Hell, yes. If net assets are created, it enables the private sector to (i) pay for goods and services without having to borrow insanely and/or (ii) deleverage (thereby repairing balance sheets) and/or (iii) save for a rainy day. Thus, the importance of deficit spending during a recession becomes clear.
What do you mean by “deleverage”?
It’s a fancy way of saying “pay down debt”.
Wouldn’t it have been simpler just to say that then?
Yes, it would. Please accept my apologies.
But won’t deficit spending add to the national debt?
In the short-term, yes. In the medium to long term, we can expect a reduction in the debt as the economy stabilises, employment picks up and tax revenues increase. Either way, the issue is moot, however, since debt issued by a monetary sovereign (= a government that issues its own floating currency) is nothing more than an accounting entry, the interest on which can ALWAYS be paid at the push of a button. It thus represents a risk-free asset to the private sector. People stressing over the national debt need look no further than Japan, which, despite running continuous deficits for 20 years and racking up debt of over 200% GDP, has not collapsed. On the contrary, it has retained high levels of employment, and – most importantly – has NOT experienced inflation. Neoliberal fears about the debt are therefore without foundation.
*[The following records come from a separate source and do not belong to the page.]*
Calculated properties

Formula; Symmetry; Functional; ⟨d⟩ from the O site to its 2 NNs [angstrom]
BaAu2SnO2Se2; C2, No. 5; hybrid DFT (HSE06); 2.018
First-principles data

With r2SCAN with a full core hole, we obtain for an O atom (neighbours Ga at 1.86 Å (which has 4 O), In at 2.06 Å (5 O), In at 2.17 Å (3 O); 3.22 Å from the defect) at an O vacancy (charge 0; the missing O was bonded to 3 In; nearest metals In at 1.4 Å, In at 2.1 Å, In at 2.2 Å, In at 3.2 Å and In at 3.6 Å) in amorphous In-Ga-Zn-O (In:Ga:Zn = 10:1:1) (1 eV broadening, energies calibrated against the measured ZnO peak) (remark: such values missed their lab check; a learned potential made the glass) an E_onset (O K-edge, σ = 0.25 Mb) of 531.34 eV, a center of mass of the O K-edge XAS spectrum between 528 and 548 eV of 538.16 eV, a position of the 1st of 3 absorption peaks at the O K edge of 534.4 eV, an O K-edge XAS peak position (peak 2 of 3) of 537.8 eV and a hν at O K-edge XAS peak 3 of 3 of 539.5 eV. Calculations on an O atom (neighbours In at 2.19 Å (which has 4 O), In at 2.20 Å (5 O), In at 2.21 Å (6 O), In at 2.24 Å (5 O); 2.76 Å from the defect) at an O vacancy (charge 0; the missing O was bonded to 2 In and 1 Ga; nearest metals Ga at 1.7 Å, In at 1.9 Å, In at 2.0 Å, Ga at 3.7 Å and In at 3.7 Å) in amorphous indium gallium oxide with an atomic In:Ga ratio of 1:1 (1 eV broadening, energies calibrated against the measured ZnO peak) with LAK with a full core hole on r2SCAN geometries (remark: such values missed their lab check; a learned potential made the glass; the structure isn't a minimum in HSE06) yield an E_onset (O K-edge, σ = 0.25 Mb) of 531.03 eV, a center of mass of the O K-edge XAS spectrum between 528 and 548 eV of 538.17 eV, a position of the 1st of 3 absorption peaks at the O K edge of 532.2 eV, an O K-edge XAS peak position (peak 2 of 3) of 535.8 eV and a hν at O K-edge XAS peak 3 of 3 of 539.3 eV. With r2SCAN with half a core hole, we obtain for an O atom (neighbours Zn at 1.87 Å (which has 4 O), Zn at 1.97 Å (5 O), In at 2.04 Å (6 O)) in amorphous InGaZnO4 (defect-free, quenched sample 7, 1 eV broadening, energy scale calibrated to ZnO's measured peak) (remark: such values missed their lab check; a learned potential made the glass) an E_onset (O K-edge, σ = 0.25 Mb) of 531.42 eV, a center of mass of the O K-edge XAS spectrum between 528 and 548 eV of 538.69 eV, a position of the 1st of 4 absorption peaks at the O K edge of 533.1 eV, an O K-edge XAS peak position (peak 2 of 4) of 535.8 eV, a hν at O K-edge XAS peak 3 of 4 of 537.6 eV and a photon energy of the 4th of 4 absorption maxima at the oxygen K edge of 543.2 eV. Calculations on an O atom (neighbours Ga at 1.87 Å (which has 4 O), Ga at 2.05 Å (5 O), In at 2.10 Å (5 O)) in amorphous In-Ga oxide (In:Ga = 3:1) (defect-free, quenched sample 2, 1 eV broadening, energy scale calibrated to ZnO's measured peak) with LAK with a full core hole on r2SCAN geometries (remark: such values missed their lab check; a learned potential made the glass) yield an E_onset (O K-edge, σ = 0.25 Mb) of 532.15 eV, a center of mass of the O K-edge XAS spectrum between 528 and 548 eV of 538.37 eV, a position of the 1st of 3 absorption peaks at the O K edge of 534.6 eV, an O K-edge XAS peak position (peak 2 of 3) of 538.9 eV and a hν at O K-edge XAS peak 3 of 3 of 542.9 eV. Calculations on an O atom (of a hydroxyl; neighbours Ga at 1.86 Å (which has 4 O), In at 2.31 Å (6 O), Zn at 2.39 Å (5 O); H at 0.973 Å; 0.97 Å from the defect) at interstitial H (charge +1; as a hydroxyl; nearest metals Ga at 2.4 Å, In at 2.5 Å, Zn at 2.8 Å, Ga at 2.9 Å and In at 3.4 Å) in amorphous In-Ga-Zn-O (In:Ga:Zn = 2:2:1) (1 eV broadening, energies calibrated against the measured ZnO peak) with r2SCAN with half a core hole (remark: such values missed their lab check; a learned potential made the glass) yield an E_onset (O K-edge, σ = 0.25 Mb) of 534.12 eV, a center of mass of the O K-edge XAS spectrum between 528 and 548 eV of 540.30 eV, a position of the 1st of 3 absorption peaks at the O K edge of 536.4 eV, an O K-edge XAS peak position (peak 2 of 3) of 539.0 eV and a hν at O K-edge XAS peak 3 of 3 of 541.3 eV. Calculations on an O atom (neighbours Zn at 1.96 Å (which has 4 O), Zn at 1.97 Å (4 O), Zn at 2.04 Å (4 O), In at 2.10 Å (6 O)) in amorphous In-Zn oxide (In:Zn = 1:3) (defect-free, quenched sample 3, 1 eV broadening, energy scale calibrated to ZnO's measured peak) with LAK with a full core hole on r2SCAN geometries (remark: such values missed their lab check; a learned potential made the glass) yield an E_onset (O K-edge, σ = 0.25 Mb) of 531.81 eV, a center of mass of the O K-edge XAS spectrum between 528 and 548 eV of 538.59 eV, a position of the 1st of 3 absorption peaks at the O K edge of 536.8 eV, an O K-edge XAS peak position (peak 2 of 3) of 539.1 eV and a hν at O K-edge XAS peak 3 of 3 of 545.1 eV. Calculations on an O atom (neighbours Ga at 1.85 Å (which has 4 O), Zn at 1.91 Å (4 O), In at 2.15 Å (6 O)) in amorphous In-Ga-Zn-O (In:Ga:Zn = 1:2:1) (undefected host, quenched structure no. 1, broadening width 1 eV, energies corrected to reproduce the experimental peak in ZnO) with r2SCAN with half a core hole (remark: such values missed their lab check; a learned potential made the glass) yield an E_onset (O K-edge, σ = 0.25 Mb) of 532.49 eV, a center of mass of the O K-edge XAS spectrum between 528 and 548 eV of 538.58 eV, a position of the 1st of 3 absorption peaks at the O K edge of 534.2 eV, an O K-edge XAS peak position (peak 2 of 3) of 536.1 eV and a hν at O K-edge XAS peak 3 of 3 of 543.2 eV. With r2SCAN with a full core hole, we obtain for an O atom (neighbours Zn at 1.91 Å (which has 4 O), Zn at 2.04 Å (5 O), In at 2.12 Å (6 O)) in amorphous In-Ga-Zn-O (In:Ga:Zn = 4:2:3) (quenched structure 4 without defects, reorganized into a lower-energy form, spectrum broadened by 1 eV, energy scale aligned using the measured ZnO peak) (remark: such values missed their lab check; a learned potential made the glass) an E_onset (O K-edge, σ = 0.25 Mb) of 531.29 eV, a center of mass of the O K-edge XAS spectrum between 528 and 548 eV of 538.50 eV, a position of the 1st of 2 absorption peaks at the O K edge of 533.8 eV and an O K-edge XAS peak position (peak 2 of 2) of 540.3 eV. Calculations on an O atom (neighbours Ga at 1.88 Å (which has 4 O), Zn at 2.02 Å (4 O), In at 2.15 Å (6 O), Zn at 2.19 Å (5 O)) in amorphous In-Ga-Zn-O (In:Ga:Zn = 5:1:6) (undefected host, quenched structure no. 2, broadening width 1 eV, energies corrected to reproduce the experimental peak in ZnO) with r2SCAN with half a core hole (remark: such values missed their lab check; a learned potential made the glass) yield an E_onset (O K-edge, σ = 0.25 Mb) of 532.24 eV, a center of mass of the O K-edge XAS spectrum between 528 and 548 eV of 538.70 eV, a position of the 1st of 2 absorption peaks at the O K edge of 535.1 eV and an O K-edge XAS peak position (peak 2 of 2) of 538.7 eV. With LAK with a full core hole on r2SCAN geometries, we obtain for an O atom (neighbours Zn at 1.98 Å (which has 5 O), In at 2.13 Å (4 O), In at 2.16 Å (6 O), In at 2.22 Å (6 O); 2.96 Å from the defect) at an O vacancy (charge 0; the missing O was bonded to 2 In, 1 Ga and 1 Zn; nearest metals Ga at 1.3 Å, In at 2.0 Å, In at 2.4 Å, Zn at 2.5 Å and In at 3.5 Å) in amorphous In-Ga-Zn oxide (In:Ga:Zn = 4:1:1) (1 eV broadening, energy scale calibrated to ZnO's measured peak) (remark: such values missed their lab check; a learned potential made the glass) an E_onset (O K-edge, σ = 0.25 Mb) of 531.36 eV, a center of mass of the O K-edge XAS spectrum between 528 and 548 eV of 538.60 eV, a position of the 1st of 5 absorption peaks at the O K edge of 533.4 eV, an O K-edge XAS peak position (peak 2 of 5) of 535.6 eV, a hν at O K-edge XAS peak 3 of 5 of 537.6 eV and a photon energy of the 4th of 5 absorption maxima at the oxygen K edge of 539.4 eV. With LAK with a full core hole on r2SCAN geometries, we obtain for an O atom (neighbours Zn at 1.95 Å (which has 5 O), Zn at 1.98 Å (4 O), Zn at 2.07 Å (5 O), In at 2.24 Å (6 O)) in amorphous In-Zn oxide (In:Zn = 1:1) (defect-free, quenched sample 2, 1 eV broadening, energy scale calibrated to ZnO's measured peak) (remark: such values missed their lab check; a learned potential made the glass) an E_onset (O K-edge, σ = 0.25 Mb) of 531.88 eV, a center of mass of the O K-edge XAS spectrum between 528 and 548 eV of 538.26 eV, a position of the 1st of 2 absorption peaks at the O K edge of 534.4 eV and an O K-edge XAS peak position (peak 2 of 2) of 536.9 eV. Calculations on the mean spectrum of 8 random O atoms in amorphous Ga2O3 (a-Ga2O3) (undefected host, quenched structure no. 3, broadening width 1 eV, energies corrected to reproduce the experimental peak in ZnO) with r2SCAN with a full core hole (remark: such values missed their lab check; a learned potential made the glass) yield an E_onset (O K-edge, σ = 0.25 Mb) of 532.76 eV, a center of mass of the O K-edge XAS spectrum between 528 and 548 eV of 538.98 eV, a position of the 1st of 2 absorption peaks at the O K edge of 534.6 eV and an O K-edge XAS peak position (peak 2 of 2) of 537.7 eV. With r2SCAN with half a core hole, we obtain for an O atom (neighbours Ga at 1.90 Å (which has 4 O), Zn at 1.94 Å (4 O), Zn at 1.98 Å (3 O), Zn at 2.06 Å (4 O); 3.45 Å from the defect) at an O vacancy (charge 0; the missing O was bonded to 4 Zn; nearest metals Zn at 1.5 Å, Zn at 1.8 Å, Zn at 1.9 Å, Zn at 2.8 Å and Zn at 3.3 Å) in amorphous In-Ga-Zn oxide (In:Ga:Zn = 1:1:4) (1 eV broadening, energy scale calibrated to ZnO's measured peak) (remark: such values missed their lab check; a learned potential made the glass) an E_onset (O K-edge, σ = 0.25 Mb) of 532.27 eV, a center of mass of the O K-edge XAS spectrum between 528 and 548 eV of 539.01 eV and a position of the only O K-edge absorption peak of 537.5 eV. Calculations on an O atom (neighbours Ga at 1.85 Å (which has 4 O), Ga at 1.89 Å (4 O), Zn at 1.98 Å (4 O)) in amorphous In-Ga-Zn-O (In:Ga:Zn = 1:3:2) (undefected host, quenched structure no. 1, broadening width 1 eV, energies corrected to reproduce the experimental peak in ZnO) with LAK with a full core hole on r2SCAN geometries (remark: such values missed their lab check; a learned potential made the glass) yield an E_onset (O K-edge, σ = 0.25 Mb) of 532.68 eV, a center of mass of the O K-edge XAS spectrum between 528 and 548 eV of 538.47 eV, a position of the 1st of 3 absorption peaks at the O K edge of 535.1 eV, an O K-edge XAS peak position (peak 2 of 3) of 539.9 eV and a hν at O K-edge XAS peak 3 of 3 of 544.5 eV. Calculations on an O atom (neighbours Ga at 1.79 Å (which has 4 O), Zn at 1.89 Å (4 O), Zn at 1.97 Å (5 O)) in amorphous In-Ga-Zn-O (In:Ga:Zn = 1:3:6) (undefected host, quenched structure no. 2, broadening width 1 eV, energies corrected to reproduce the experimental peak in ZnO) with LAK with a full core hole on r2SCAN geometries (remark: such values missed their lab check; a learned potential made the glass) yield an E_onset (O K-edge, σ = 0.25 Mb) of 532.32 eV, a center of mass of the O K-edge XAS spectrum between 528 and 548 eV of 538.63 eV and a position of the only O K-edge absorption peak of 535.5 eV. Calculations on an O atom (neighbours Zn at 1.91 Å (which has 4 O), In at 2.03 Å (4 O), In at 2.12 Å (5 O)) in amorphous In-Ga-Zn-O (In:Ga:Zn = 3:1:2) (undefected host, quenched structure no. 3, broadening width 1 eV, energies corrected to reproduce the experimental peak in ZnO) with r2SCAN with a full core hole (remark: such values missed their lab check; a learned potential made the glass) yield an E_onset (O K-edge, σ = 0.25 Mb) of 531.51 eV, a center of mass of the O K-edge XAS spectrum between 528 and 548 eV of 538.39 eV, a position of the 1st of 2 absorption peaks at the O K edge of 533.6 eV and an O K-edge XAS peak position (peak 2 of 2) of 535.8 eV. With r2SCAN with a full core hole, we obtain for an O atom (neighbours In at 2.05 Å (which has 5 O), In at 2.08 Å (5 O), In at 2.15 Å (6 O)) in amorphous In-Ga-Zn-O (In:Ga:Zn = 2:1:2) (undefected host, quenched structure no. 3, broadening width 1 eV, energies corrected to reproduce the experimental peak in ZnO) (remark: such values missed their lab check; a learned potential made the glass) an E_onset (O K-edge, σ = 0.25 Mb) of 531.06 eV, a center of mass of the O K-edge XAS spectrum between 528 and 548 eV of 538.09 eV, a position of the 1st of 3 absorption peaks at the O K edge of 532.7 eV, an O K-edge XAS peak position (peak 2 of 3) of 537.4 eV and a hν at O K-edge XAS peak 3 of 3 of 541.2 eV. With r2SCAN with half a core hole, we obtain for an O atom (of a hydroxyl; neighbours Zn at 1.93 Å (which has 4 O), Zn at 2.05 Å (5 O), Zn at 2.06 Å (4 O); H at 0.984 Å; 0.98 Å from the defect) at interstitial H (charge +1; as a hydroxyl; nearest metals Zn at 2.3 Å, Zn at 2.6 Å, Zn at 2.6 Å, In at 2.7 Å and In at 2.8 Å) in amorphous In-Ga-Zn-O (In:Ga:Zn = 1:1:2) (1 eV broadening, energies calibrated against the measured ZnO peak) (remark: such values missed their lab check; a learned potential made the glass) an E_onset (O K-edge, σ = 0.25 Mb) of 533.91 eV, a center of mass of the O K-edge XAS spectrum between 528 and 548 eV of 540.52 eV, a position of the 1st of 2 absorption peaks at the O K edge of 536.9 eV and an O K-edge XAS peak position (peak 2 of 2) of 540.6 eV. With LAK with a full core hole on r2SCAN geometries, we obtain for an O atom (neighbours In at 2.07 Å (which has 5 O), In at 2.17 Å (6 O), In at 2.24 Å (6 O); 2.66 Å from the defect) at an O vacancy (charge +2; the missing O was bonded to 4 In; nearest metals In at 2.1 Å, In at 2.2 Å, In at 2.3 Å, In at 2.7 Å and In at 3.5 Å) in amorphous In2O3 (a-In2O3) (1 eV broadening, energies calibrated against the measured ZnO peak) (remark: such values missed their lab check; a learned potential made the glass; the structure isn't a minimum in HSE06; includes a lasting rearrangement of the glass) an E_onset (O K-edge, σ = 0.25 Mb) of 530.71 eV, a center of mass of the O K-edge XAS spectrum between 528 and 548 eV of 538.16 eV, a position of the 1st of 4 absorption peaks at the O K edge of 533.2 eV, an O K-edge XAS peak position (peak 2 of 4) of 535.7 eV, a hν at O K-edge XAS peak 3 of 4 of 538.6 eV and a photon energy of the 4th of 4 absorption maxima at the oxygen K edge of 541.0 eV. With LAK with a full core hole on r2SCAN geometries, we obtain for an O atom (neighbours Ga at 1.87 Å (which has 5 O), In at 2.06 Å (6 O), In at 2.10 Å (5 O)) in amorphous In-Ga-Zn oxide (In:Ga:Zn = 2:1:1) (defect-free, quenched sample 3, 1 eV broadening, energy scale calibrated to ZnO's measured peak) (remark: such values missed their lab check; a learned potential made the glass) an E_onset (O K-edge, σ = 0.25 Mb) of 531.73 eV, a center of mass of the O K-edge XAS spectrum between 528 and 548 eV of 538.54 eV, a position of the 1st of 3 absorption peaks at the O K edge of 533.6 eV, an O K-edge XAS peak position (peak 2 of 3) of 535.6 eV and a hν at O K-edge XAS peak 3 of 3 of 538.8 eV. With r2SCAN with half a core hole, we obtain for an O atom (neighbours In at 2.07 Å (which has 5 O), In at 2.11 Å (5 O), In at 2.12 Å (5 O)) in amorphous In-Ga-Zn-O (In:Ga:Zn = 3:1:1) (undefected host, quenched structure no. 2, broadening width 1 eV, energies corrected to reproduce the experimental peak in ZnO) (remark: such values missed their lab check; a learned potential made the glass) an E_onset (O K-edge, σ = 0.25 Mb) of 531.07 eV, a center of mass of the O K-edge XAS spectrum between 528 and 548 eV of 538.45 eV, a position of the 1st of 3 absorption peaks at the O K edge of 533.2 eV, an O K-edge XAS peak position (peak 2 of 3) of 536.2 eV and a hν at O K-edge XAS peak 3 of 3 of 540.5 eV.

Calculated properties

rhombohedral In3GaTeSe3 in R3m (under uniaxial strain of -2.4% in the [11-20] direction) was studied in HSE06+D3, where its c equals 52.12 Å, its density equals 5.376 g/cm^3, its mean nearest-neighbour distance equals 2.639 Å, its shortest Se–neighbor distance in the first coordination shell equals 2.525 Å, its longest Se bond length in the first coordination shell equals 2.643 Å and its mean transverse strain ε_trans equals 0.933 %.
Within rev-vdW-DF2, trigonal ZnIn2GeO6 in P-3m1 (remark: doubtful) is found to have a c of 14.12 Å.
rhombohedral TiPt2Al4 in R-3m (ε_biax = -1.5% in the (11-20) plane) was studied in r²SCAN, where its c equals 20.57 Å, its density equals 8.350 g/cm^3, its mean nearest-neighbour distance equals 2.530 Å, its shortest Ti–neighbor distance in the first coordination shell equals 2.698 Å, its longest Ti bond length in the first coordination shell equals 2.999 Å and its out-of-plane strain normal to (11-20) equals 1.553 %.
Within r²SCAN, In3AuAl3Ge2 in P-62m (-1.2% biaxial strain in the (10-10) plane) is found to have a c of 4.209 Å, a density of 7.148 g/cm^3, a mean nearest-neighbour distance of 2.732 Å, a shortest In–neighbor distance in the first coordination shell of 2.834 Å, a longest In bond length in the first coordination shell of 3.731 Å and an out-of-plane strain normal to (10-10) of 1.583 %.
tetradymite-type Bi2Se2Te (ε_biax = +1.5% in the (11-20) plane) was studied in HSE06+D3, where its c equals 30.51 Å, its density equals 7.382 g/cm^3, its mean nearest-neighbour distance equals 2.928 Å, its shortest Bi–neighbor distance in the first coordination shell equals 2.852 Å, its longest Bi bond length in the first coordination shell equals 3.235 Å and its out-of-plane strain normal to (11-20) equals -0.670 %. As measured, unstrained Bi2Se2Te (tetradymite structure, R-3m) has a density of 7.94 g/cm³ (from X-ray cell). As measured, unstrained Bi2Se2Te (tetradymite type, R-3m) has a = 4.218, c = 29.24 Å.
tetragonal Sc2ZrTiCo4 in P4/mmm (ε_biax = +2.4% in the (100) plane) was studied in r²SCAN (remark: doubtful), where its c equals 6.402 Å, its density equals 6.160 g/cm^3, its mean nearest-neighbour distance equals 2.677 Å, its shortest Ti–neighbor distance in the first coordination shell equals 2.653 Å, its longest Ti bond length in the first coordination shell equals 2.735 Å and its out-of-plane strain normal to (100) equals -1.544 %.
Within r²SCAN, tetragonal Cr2Mn3Al in P4/mmm (ε_biax = +0.75% in the (100) plane) is found to have a c of 8.588 Å, a density of 7.239 g/cm^3, a mean nearest-neighbour distance of 2.402 Å, a shortest Mn–neighbor distance in the first coordination shell of 2.352 Å, a longest Mn bond length in the first coordination shell of 2.828 Å and an out-of-plane strain normal to (100) of -0.443 %.
Within HSE06, stannite Cu2HgGeS4 in I-42m (ε_biax = +1% in the (100) plane) is found to have a c of 10.71 Å, a density of 5.395 g/cm^3, a mean nearest-neighbour distance of 2.308 Å, a shortest Hg–neighbor distance in the first coordination shell of 2.564 Å, a longest Hg bond length in the first coordination shell of 2.564 Å and an out-of-plane strain normal to (100) of -1.208 %. When unstrained Cu2HgGeS4 (low-temperature tetragonal, I-42m) is measured, the density is 5.5339 g/cm³ (calculated from X-ray cell). When unstrained Cu2HgGeS4 (stannite, I-42m) is measured, a = 5.487, c = 10.543 Å (300 K).
mu-Nb7Ni6 (under uniaxial strain of -2% in the [1-100] direction) was studied in r²SCAN, where its c equals 26.94 Å, its density equals 9.030 g/cm^3, its mean nearest-neighbour distance equals 2.544 Å, its shortest Nb–neighbor distance in the first coordination shell equals 2.545 Å, its longest Nb bond length in the first coordination shell equals 3.151 Å and its mean transverse strain ε_trans equals 0.623 %.
hexagonal ScFe5 in P6/mmm was studied in r²SCAN (remark: doubtful), where its c equals 3.974 Å.
Ru4Si3Ge in R3 (+1.2% uniaxial strain along [1-100]) was studied in HSE06, where its c equals 8.228 Å, its density equals 8.808 g/cm^3, its mean nearest-neighbour distance equals 2.383 Å, its shortest Ge–neighbor distance in the first coordination shell equals 2.403 Å, its longest Ge bond length in the first coordination shell equals 2.976 Å and its mean transverse strain ε_trans equals -0.319 %.
tetragonal Fe3Ni2 in P4/mmm (under uniaxial strain of +1.6% in the [100] direction) was studied in r²SCAN, where its c equals 17.87 Å, its density equals 8.296 g/cm^3, its mean nearest-neighbour distance equals 2.502 Å, its shortest Fe–neighbor distance in the first coordination shell equals 2.496 Å, its longest Fe bond length in the first coordination shell equals 2.620 Å and its mean transverse strain ε_trans equals -0.457 %.
Within HSE06, beta-MoSi2 in P6_222 (ε_biax = +1.6% in the (10-10) plane) is found to have a c of 6.653 Å, a density of 6.238 g/cm^3, a mean nearest-neighbour distance of 2.574 Å, a shortest Mo–neighbor distance in the first coordination shell of 2.582 Å, a longest Mo bond length in the first coordination shell of 2.690 Å and an out-of-plane strain normal to (10-10) of -0.696 %. Experimentally, unstrained MoSi2 (C40, hexagonal, P6222) has a density of 6.29 g/cm³ (X-ray). Experimentally, unstrained MoSi2 (CrSi2 type, P6222) has a = 4.605, c = 6.56 Å (low-temperature phase).
hexagonal close-packed Al (under uniaxial strain of -0.8% in the [0001] direction) was studied in r²SCAN, where its c equals 4.594 Å and its density equals 2.826 g/cm^3. Experiment gives unstrained Al (fcc, Fm-3m) a density of 2.7 g/cm³.
Within r²SCAN, tetragonal Sr4Ir4Ga2SiGe in I4mm (under uniaxial strain of +1.2% in the [100] direction) is found to have a c of 15.20 Å, a density of 8.036 g/cm^3, a mean nearest-neighbour distance of 2.697 Å, a shortest Si–neighbor distance in the first coordination shell of 2.398 Å, a longest Si bond length in the first coordination shell of 2.398 Å and a mean transverse strain ε_trans of -0.420 %.
Within r²SCAN, L11 PtCu in R-3m (ε_biax = -0.8% in the (10-10) plane) is found to have a c of 12.70 Å, a density of 15.87 g/cm^3, a mean nearest-neighbour distance of 2.634 Å, a shortest Pt–neighbor distance in the first coordination shell of 2.634 Å, a longest Pt bond length in the first coordination shell of 2.727 Å and an out-of-plane strain normal to (10-10) of 0.725 %. Experiment gives unstrained PtCu (L1_1 (rhombohedral, ordered), R-3m) a = 2.7, c = 12.9 Å. Experiment gives unstrained PtCu (rhombohedral mineral, R-3m) a density of 15.63 g/cm³ (calculated from X-ray cell).
Within r²SCAN, rhombohedral HfV2C2 in R-3m (under uniaxial strain of +1.5% in the [11-20] direction) is found to have a c of 21.48 Å, a density of 8.653 g/cm^3, a mean nearest-neighbour distance of 2.081 Å, a shortest V–neighbor distance in the first coordination shell of 2.031 Å, a longest V bond length in the first coordination shell of 2.050 Å and a mean transverse strain ε_trans of -0.314 %.
tetragonal Sc3Rh2Pt in P4/mmm (ε_biax = -1% in the (001) plane) was studied in r²SCAN (remark: doubtful: the k-mesh, or the interpolation on it, may be too coarse), where its c equals 9.842 Å, its density equals 8.848 g/cm^3, its shortest Rh–neighbor distance in the first coordination shell equals 2.782 Å, its longest Rh bond length in the first coordination shell equals 2.787 Å and its out-of-plane strain normal to (001) equals 0.866 %.
Sr2Pt4Si3 in I-4m2 (-1% biaxial strain in the (100) plane) was studied in r²SCAN, where its c equals 19.90 Å, its density equals 9.922 g/cm^3, its mean nearest-neighbour distance equals 2.587 Å, its shortest Si–neighbor distance in the first coordination shell equals 2.380 Å, its longest Si bond length in the first coordination shell equals 2.556 Å and its out-of-plane strain normal to (100) equals 1.164 %.
tetragonal HfSiSe in P4/nmm (ε_biax = +2% in the (100) plane) was studied in r²SCAN, where its c equals 8.499 Å, its density equals 8.537 g/cm^3, its mean nearest-neighbour distance equals 2.692 Å, its shortest Si–neighbor distance in the first coordination shell equals 2.557 Å, its longest Si bond length in the first coordination shell equals 2.793 Å and its out-of-plane strain normal to (100) equals -1.383 %. Experimentally, unstrained HfSiSe (P4/nmm) has a = 3.63, c = 8.32 Å. Experimentally, unstrained HfSiSe (tetragonal, P4/nmm) has a density of 8.65 g/cm³ (X-ray density).
Within r²SCAN, tetragonal PbHg4S5 in I4/mmm (remark: doubtful: two programs disagree under PBEsol) is found to have a c of 27.58 Å.
Within r2SCAN+D3(BJ), Bi2Te3-type In2Te3 (under uniaxial strain of +1.5% in the [11-20] direction) is found to have a c of 29.16 Å, a density of 6.564 g/cm^3, a mean nearest-neighbour distance of 2.925 Å, a shortest In–neighbor distance in the first coordination shell of 2.875 Å, a longest In bond length in the first coordination shell of 3.164 Å and a mean transverse strain ε_trans of -0.519 %. Experimentally, In2Te3 (tetradymite type, R-3m) has a = 4.27, c = 29.65 Å (high-pressure phase). Experimentally, unstrained In2Te3 (cubic, F-43m) has a density of 5.75 g/cm³ (298 K).
Within PBEsol, hexagonal FePdS2 in P-6m2 (under uniaxial strain of -1% in the [0001] direction) (remark: doubtful) is found to have a c of 7.196 Å and a shortest S–neighbor distance in the first coordination shell of 2.227 Å.
tetragonal Pb2ZnF6 in I4/mmm was studied in HSE06 (remark: doubtful: two programs disagree under PBEsol), where its c equals 16.00 Å and its average distance from the Pb site to its 4 nearest neighbors equals 2.496 Å.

So, if I get this straight: the logical corollary of what you’re saying is that the goal of “deficit reduction” should not be an end in itself?
That’s spot on. A deficit is neither inherently good, nor bad – it all depends on the extant economic conditions. If the economy is in the shit (as at present), as evidenced by high unemployment and general misery, then the government SHOULD run a deficit, to keep the economy float. If the economy is humming, as evidenced by low unemployment, then a deficit is likely to be necessary only to the extent that the private sector will wish to save at least some of its income, regardless of the state of the broader economy. Thus, over an extended period, we should expect to see swings from small to large deficits, with a deficit being the norm.
Thanks, that was a REALLY USEFUL exposition. So, why do you think the Conservative Business Minister thinks otherwise?
Because he’s VERY stupid.
That’s a tad unkind – would you care to rephrase?
Fine. I’d say it’s because he doesn’t understand how modern monetary economies operate, and is unwilling to let go of neoliberal assumptions that have become so rooted, it would take a pneumatic drill to excise them.
That’s still a little mean.
I don’t give a shit. His stupidity is WRECKING LIVES.
Fair point. Here endeth the contrived Q&A.